New Revolutions: Goodman Gallery at 50
Goodman Gallery Cape Town
2 June – 20 July, 2016
Curator: Liza Essers
In 2016, Goodman Gallery celebrates its 50th anniversary – five decades of forging change through artistic production and dialogue, shaping contemporary art within and beyond the continent. From early June, we will host major exhibitions between our Johannesburg and Cape Town galleries featuring significant work, installations, interventions, performances, a video and talks programmes.
Titled New Revolutions, our programme will include prominent international and African artists – each part of the Goodman Gallery’s history, present and future – engaging with the idea of perpetual change, alternative independent movements and the reinvigorating of ideology based upon mutable historical realities. The project as a whole will consider Goodman Gallery’s history as an inclusive space, as well as its approach to showing contemporary art that shifts perspectives and engenders social transformation.
New Revolutions recalls the fulcrum of activity into which the gallery was borne 50 years ago: revolutionary fervour, the gradual decolonisation of African countries and radical responses to the status quo. Locally, the gallery maintained a responsibility to show work by South African artists as museums served the agenda of the discriminatory government. By transcending its role as a commercial space Goodman Gallery rose to prominence as a progressive institution. And, while South Africa was deep in the throes of a draconian era, figures within the fight for African independence trail-blazed the struggle against apartheid. This exhibition reflects on how the events in Africa then, still play a part in the conceptual thinking of artists now. And, beyond that, how artists have responded to new forms of economic colonisation, migrancy, as well as radicalised reactions to economic inequality and lingering institutional racism.

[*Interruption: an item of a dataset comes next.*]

ML-r2SCAN+rVV10 with HSE06 band edges gives Sb on Te's site in Au3NbTe4 (P-43m) (remark: further charges may be stable) a transition level above valence band (0/-1) of 0.09 eV. ML-HSE06 hybrid DFT gives Te vacancy in FeCuAl2Te4 (I-4) (remark: further charges may be stable) a transition level above valence band (0/-1) of 1.05 eV. ML-HSE06 hybrid DFT predicts that the point defect Li_Mg in monoclinic Mg2N3Nb (C2/c, no. 15) (remark: further charges may be stable) has a transition level above valence band (0/-1) of 0.00 eV. ML-DD-RSH-CAM gives the point defect Ga_Ca in monoclinic Ca11Ga14O32 (C2, no. 5) (remark: further charges may be stable) a transition level above valence band (0/-1) of 5.54 eV. ML-HSE06 hybrid DFT predicts that the point defect Na_Sr in cubic SrTe (Fm-3m, no. 225) (remark: further charges may be stable) has a transition level above valence band (0/-1) of 0.12 eV. ML-r2SCAN with HSE06 band edges gives the point defect P_O in monoclinic CaO6Si2Zn (C2/c, no. 15) (remark: further charges may be stable) a transition level above valence band (0/-1) of 2.96 eV. ML-HSE06 hybrid DFT predicts that the point defect Si_N in tetragonal CdN2Si (I-42d, no. 122) (remark: further charges may be stable) has a transition level above valence band (0/-1) of 2.34 eV. ML-HSE06 hybrid DFT predicts that the point defect N_Te in tetragonal ordered ZnTe0.5Se0.5 (I-42d, no. 122) (remark: further charges may be stable) has a transition level above valence band (0/-1) of 0.05 eV. ML-HSE06 hybrid DFT predicts that interstitial H in CaSiO3 (Pbca) (remark: further charges may be stable) has a transition level above valence band (0/-1) of 4.54 eV. ML-HSE06 hybrid DFT predicts that the point defect Te_Ca in tetragonal ordered CaSe0.5Te0.5 (P-4m2, no. 115) (remark: further charges may be stable) has a transition level above valence band (0/-1) of 2.10 eV. ML-r2SCAN+rVV10 with HSE06 band edges predicts that Ni on Bi's site in Sr2MgBiSb (Cmc21) (remark: further charges may be stable) has a transition level above valence band (0/-1) of 0.48 eV. ML-r2SCAN with HSE06 band edges gives Pb on Tl's site in Tl2ZrF6 (P42/mnm) (remark: further charges may be stable) a transition level above valence band (0/-1) of 4.65 eV. ML-HSE06 hybrid DFT gives the point defect C_N in monoclinic Lu2N8Sc4W (C2/m, no. 12) (remark: further charges may be stable) a transition level above valence band (0/-1) of 0.37 eV. ML-r2SCAN with HSE06 band edges predicts that the point defect Rh_Ga in tetragonal AgGaS2 (I-42d, no. 122) (remark: further charges may be stable) has a transition level above valence band (0/-1) of 1.42 eV. ML-r2SCAN with HSE06 band edges predicts that the point defect Ga_Ra in cubic Ga2O12Ra3Si3 (Ia-3d, no. 230) (remark: further charges may be stable) has a transition level above valence band (0/-1) of 3.57 eV. ML-r2SCAN with HSE06 band edges predicts that interstitial Si in ZnSiP2 (I-42d) (remark: further charges may be stable) has a transition level above valence band (0/-1) of 1.76 eV. ML-r2SCAN with HSE06 band edges gives the point defect Li_Ca in rhombohedral Ca4O12Pt3Ti (R-3, no. 148) (remark: further charges may be stable) a transition level above valence band (0/-1) of 0.66 eV. ML-DD-RSH-CAM gives the point defect P_Te in monoclinic Cu2GeMgS2Te2 (C2, no. 5) (remark: further charges may be stable) a transition level above valence band (0/-1) of 0.37 eV. ML-r2SCAN with HSE06 band edges predicts that the point defect Li_Mg in olivine GeMg2O4 (remark: further charges may be stable) has a transition level above valence band (0/-1) of 1.74 eV. ML-r2SCAN with HSE06 band edges gives the point defect Co_Zr in rhombohedral O24P6SrZr4 (R-3, no. 148) (remark: further charges may be stable) a transition level above valence band (0/-1) of 1.80 eV. ML-r2SCAN with HSE06 band edges gives the point defect N_O in eulytite-type Bi4Ge3O12 (remark: further charges may be stable) a transition level above valence band (0/-1) of 1.69 eV. ML-HSE06 hybrid DFT predicts that the point defect Vac_Fr in orthorhombic FrHO (Pnma, no. 62) (remark: further charges may be stable) has a transition level above valence band (0/-1) of 0.87 eV. ML-r2SCAN with HSE06 band edges gives the point defect C_O in tetragonal Ca2O4Pb (I41/a, no. 88) (remark: further charges may be stable) a transition level above valence band (0/-1) of 2.57 eV. ML-HSE06 hybrid DFT predicts that the point defect N_As in cubic ordered GaSb0.75As0.25 (P-43m, no. 215) (remark: further charges may be stable) has a transition level above valence band (0/-1) of 0.66 eV.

Learned estimates of DFT results for known or invented materials (not simulated directly)

| Crystal | Functional | Remark | Result |
|---|---|---|---|
| BaSe(100) [Fm-3m] covered by NaMgAs(001) [P4/nmm] | ML-r2SCAN+rVV10 with HSE06 band edges | - | valence band discontinuity ΔEv (positive if higher in NaMgAs) 1.1 eV |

By considering how the roles of artists cross into the realm of activism and socially transformative endeavours, New Revolutions explores historical and contemporary tensions and movements that are unfolding in Africa and around the world, through the panorama of contemporary art.
The 2016 anniversary programme highlights Goodman Gallery’s ongoing affiliation with artists who explore the power of dissent and the importance of alternative factions and cross-disciplinary collaborations in order to engender change and encourage dialogue. A non-chronological, intergenerational but conceptually linked collection of artworks from the 1960s to the present will focus on the spirit of protest, resistance, and revolution, and the way in which South Africa, and Goodman Gallery in particular, has offered an important platform from which to explore such approaches.
The Artists
On the occasion of its 50th anniversary Goodman Gallery takes pleasure in announcing new partnerships with some of the world’s most significant artists – Sonia Gomes (Brazil), Kiluanji Kia Henda (Angola), Shirin Neshat (Iran) – revealing new directions in the gallery’s programme. Locally, we announce the representation by Goodman Gallery of Tabita Rezaire and The Brother Moves On. In addition, the exhibition will include work by international artists Kapwani Kiwanga (US) and Jacolby Satterwhite (US).
New Revolutions will provide an opportunity to exhibit those who have worked with the gallery for decades including William Kentridge, David Koloane, Sam Nhlengethwa, David Goldblatt and Tracey Rose, and some of the most influential younger voices in contemporary art including Kudzanai Chiurai, Hasan and Husain Essop, Mikhael Subotzky, Gerald Machona and Haroon Gunn-Salie. The show will also include artists who have been integral in the gallery’s transformation over the past decade, including Ghada Amer, Candice Breitz, Alfredo Jaar, Adam Broomberg and Oliver Chanarin, and Hank Willis Thomas. Performances will be presented by local innovators, Nelisiwe Xaba and The Brother Moves On.
Beyond this, the iconic significance of the gallery, and the historical moment necessitates that certain artists whose ideas and actions impacted on society, and on the course of art history, be included. Artists like Walter Wahl Battis, Cecil Skotnes, Ezrom Legae, Leonard Matsotso and Sydney Khumalo are exhibited as part of our endeavour to show how the regeneration of ideas – and the gallery as a repository of change – is not confined to epochs.
With New Revolutions we invite you to celebrate with Goodman Gallery as we pay homage to artists who have shaped the landscape of contemporary art in Southern Africa. These include artists based on the continent, those of the Diaspora, our northern counterparts who have been distanced from sub-Saharan Africa and those from outside of Africa whose work explores territory such as unequal power structures and socio-political constructs.
New Revolutions is curated by Liza Essers and will take place throughout the month of June at our Johannesburg and Cape Town galleries, and with a special selection of works for Art Basel from 16 June to 19 June.